General Aviation Provides Solid Foundation for Growth at Mississipi Airport
Nov. 6, 2014
Located more than two hours away by car from the airline hub in New Orleans, LA, Hattiesburg-Laurel Regional Airport (PIB) opened in the early 1970s to provide commercial service for residents of rural communities throughout southeastern Mississippi.
Once home to mainline airline service, the airport, which has a single 6,500-foot-long runway, now counts on its general aviation (GA), including business aviation, clientele as it also seeks additional regional jet flights through the Essential Air Services (EAS) program, which guarantees that small communities that were served by certified air carriers before deregulation maintain a minimal level of scheduled air service.

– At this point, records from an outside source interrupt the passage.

{"compound": "rhombohedral Er4Bi2WO12", "space_group": "R3m", "method": "ML-r²SCAN+rVV10", "direction-averaged coefficient of linear thermal expansion (CLTE) at 300 K [ppm/°C]": 6}
{"compound": "bilayer ZnTeO3(H2O)", "method": "ML-r²SCAN+rVV10", "remark": "this method failed a lab check", "work of separation [J m-2]": 0.38}
{"compound": "BeO (10-10)/ZrSe2 (0001) heterointerface, lattice match 2", "method": "ML-r²SCAN+rVV10 with HSE06 band edges", "valence band lineup (film measured from the substrate) [eV]": -2.4}
{"compound": "monoclinic Ba2ZnO3", "space_group": "C2/c", "system": "(110) face", "method": "ML-r²SCAN", "valence band maximum below the vacuum level [eV]": 3.3}
{"compound": "tetragonal AlHfSbO6", "space_group": "P42nm", "system": "(110) face", "method": "ML-r²SCAN", "E_surf [J m-2]": 1.3}
{"compound": "Pb (110) contact to monolayer SnS2", "method": "ML-r²SCAN+rVV10", "unrelaxed work of separation W_sep [J m-2]": 0.5}
{"compound": "amorphous Hf0.62Ta0.32Zr0.06O2.16", "method": "ML-r²SCAN+rVV10", "remark": "a learned potential made the glass", "Young's modulus [GPa]": 132}
{"compound": "PbHf0.25Ti0.75O3/Y0.5Bi0.5GaO3 on SrTiO3(001)", "method": "an ML model of a dielectric-dependent hybrid + SOC", "remark": "this method failed a lab check", "valence band lineup (first layer measured from the second layer) [eV]": 0.1}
| Compound | Method | Remark | Work of separation [J/m²] |
|---|---|---|---|
| hexagonal tungsten diselenide (0001)/cubic indium oxide (100) | ML-r2SCAN+rVV10 | this method failed a lab check | 0.57 |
Estimates, from a fitted model

Each compound, then its ML-estimated ΔH_f [eV atom⁻¹]
SZr<sub>2</sub> = -1.3
SrDy<sub>2</sub>Mo<sub>2</sub>O<sub>10</sub> = -2.9
CeN<sub>2</sub> = -1.3
Sn2AsF5 = -2.1
Al<sub>8</sub>Fe<sub>9</sub>Rh<sub>3</sub> = -0.45
YHo<sub>3</sub>O<sub>6</sub> = -3.9
LaF<sub>2</sub> = -3.9
CdHgI4 = -0.51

Surrogate-model predictions (not calculations)

We ran ML-HSE06, on the structure from r2SCAN+U on VBaO3 (P-1) and found that its electronic dielectric constant is 3.8.
We ran ML-r2SCAN+rVV10 with HSE06 band edges on a film of P3m1 CuScS2(11-20) on Cm B4C(010) and found that its hole barrier from CuScS2 into B4C is 0.6 eV.
When the (001) surface of La3Pt4Ge6 (P21/m) is calculated with ML-r2SCAN, the work function Φ is 4.0 eV.
When Ge2BiSb (I-42d) is calculated with ML-r2SCAN+rVV10, the bulk modulus B is 44 GPa.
ML-r²SCAN+rVV10 with HSE06 band edges predicts that the cubic antiperovskite K3OI (110)/tetragonal CdAs2 (100) interface has a valence band offset (K3OI relative to CdAs2) of -0.37 eV.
Estimates, from a fitted model

For each compound: ML-estimated melting temperature T_m [kelvins]; ML-estimated bulk modulus B [GPa]
O0.9Cl0.1: 210 9.5
Cs0.3Rb1.7: 320 2.36
Ce12CsSb10: 2000 55
Cs1.2Rb0.8 [Im-3m, cubic]: 320 2.24
B4O: 2200 203
Cl2Gd: 1100 32.3
AgBiSb2Se6: 860 40.0
I3Tl: 490 10.3
Ti0.99Al0.01: 1900 106
O7Tb2Zr2: 2500 170
Y2Zn: 1200 52
As3Cd3Er: 1300 59
As4B2Ba3: 1400 33.0
Ag3AlS3: 1100 47.1
Al3Mn5: 1500 120
In1.01Cu0.1Se2.9: 900 26.0
MgB6: 2100 168
Al2PtSn: 1300 121
Li(BH3)I [Cmc21]: 540 12.5
Tb3SnGeAs5: 1500 74
Ag2GeSe4Zn: 1100 51
AlIr4: 2100 316
CdCrO6Ti: 1300 94
Ru13Zr57: 1700 115
ScCuSe2: 1500 64
Dy26Pt9Ru8: 1500 94
K0.64Cs0.36Cl: 940 17.1
CIP: 470 9.4
CeNa8O6: 1300 58
OSb2Se2: 840 34.6
S6Se3Tb2Yb4: 1800 70
CoGa5La: 1300 88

Values estimated by a neural network for materials that may not exist

We ran ML-r2SCAN+rVV10 on a-WO$_3$-TiO$_2$ (46 mol% TiO$_2$, balance WO$_3$) (remark: a learned potential made the glass) and found that its Young's modulus of elasticity is 55 GPa.
We ran ML-HSE06 on Ti-site Al in Ti2KN3 [Cmc2_1, No. 36] (remark: further charges may be stable) and found that its transition level ε(-1/0) measured from the VBM is 0.4 eV.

Output of a DFT surrogate for possibly hypothetical materials (not first-principles results).

* amorphous Ge27Sb14Te59: ML-r²SCAN+rVV10 (remark: a learned potential made the glass) Young modulus 23.3 GPa
* hafnium silicate with a NiTc metal gate: ML-r2SCAN (remark: a learned potential made the glass; this method failed a lab check) gate electrode EWF 4.50 eV
* KMnSn3O8 [P4/mmm], Mn migration by the interstitial mechanism, charge: 2, path: the easiest: ML-HSE06 on a learned potential's paths migration barrier Em 1.45 eV
* BiSrO2F [Imma]: ML-r²SCAN+rVV10 G-modulus 21.5 GPa
* SnWO4 [Pnma], (101) surface: ML-r2SCAN surface energy γ 0.21 J/m²
* rhenium(0001) on silica(0001) (quartz type): ML-r²SCAN+rVV10 with HSE06 band edges ΦBn 2.69 eV
* TiMo2N2 [No. 166], neutral Va_N, nitrogen chemical potential at its upper limit: ML-r2SCAN formation enthalpy 1.80 eV
* amorphous Sc88Ta12 oxide: ML-r2SCAN (remark: a learned potential made the glass) DC dielectric constant 21.2
* amorphous Si-W-O-N (cation ratio Si:W = 66:34, N/(N+O) = 0.32): ML-r2SCAN (remark: a learned potential made the glass) formation energy -2.06 eV per atom
* YPd5Al [C2/m]: ML-r2SCAN predicted bandgap energy 0.00 eV
* La impurity in Ta at T = 550 K: ML-r2SCAN GB segregation free energy -1.35 eV
* rhombohedral AgScO2(01-12)/tetragonal lanthanum copper oxyselenide (101) interface: ML-r²SCAN+rVV10 (remark: this method failed a lab check) work of separation per unit area 0.99 J/m²
* DyClF2 [No. 11]: ML-r2SCAN average electron effective mass 1.65 mₑ
* MgGa4O7 (31-1) [No. 15]: ML-r2SCAN surface energy γ 1.22 J/m²
* amorphous Sn47Pt40Cu6B7: ML-r2SCAN (remark: a learned potential made the glass) density 10.72 g/cm3
* SrGd4O8 [C2/m], at 300 K: ML-r²SCAN+U isotopically pure κph 4.6 W/(m K)
* elemental iron [No. 229], dilute Ga impurity: ML-r2SCAN solution energy referenced to the solute's elemental chemical potential -0.40 eV
* Cu3P4S3Br3 [No. 62], O_Br: ML-r²SCAN with HSE06 band edges (remark: further charges may be stable) (0/-) acceptor level above the valence band 1.26 eV
* Te [P3121], O on Te's site: ML-r²SCAN+rVV10 with HSE06 band edges (remark: further charges may be stable) (0/-) acceptor level above the valence band 0.38 eV
* Hf2Mg (10-10) [No. 194]: ML-r2SCAN surface energy γ 1.58 J/m²
* cubic zinc thioaluminate (100)/cubic gadolinium stannate (110) interface: ML-r²SCAN+rVV10 (remark: this method failed a lab check) work of separation per unit area 1.32 J/m²
* Cu2Mn3Se4 [No. 33]: ML-r²SCAN+rVV10 G-modulus 18.4 GPa
* AgMg2InTe4 [I-42m], Y on Ag's site: ML-HSE06 (remark: further charges may be stable) (+/0) donor level above the valence band 1.84 eV
* Ba5SiBi2 [No. 62], Ga_Bi: ML-HSE06 (remark: further charges may be stable) (0/-) acceptor level above the valence band 0.42 eV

Tom Heanue became executive director of the airport in 2001 after serving as the facility’s operations manager for seven years. At that time, PIB still relied heavily on its airline customers to maintain the necessary traffic levels to receive airport improvement grant funding, but Heanue said it was already clear to him that the airport also needed to develop its GA infrastructure.
“General aviation was a sleeping giant that hadn’t really been tapped,” Heanue explained. “All of our eggs were in one basket with the airlines … [but] we had to look at how to make our airport self-sustaining, and that’s something you sure don’t get from relying on the airlines.”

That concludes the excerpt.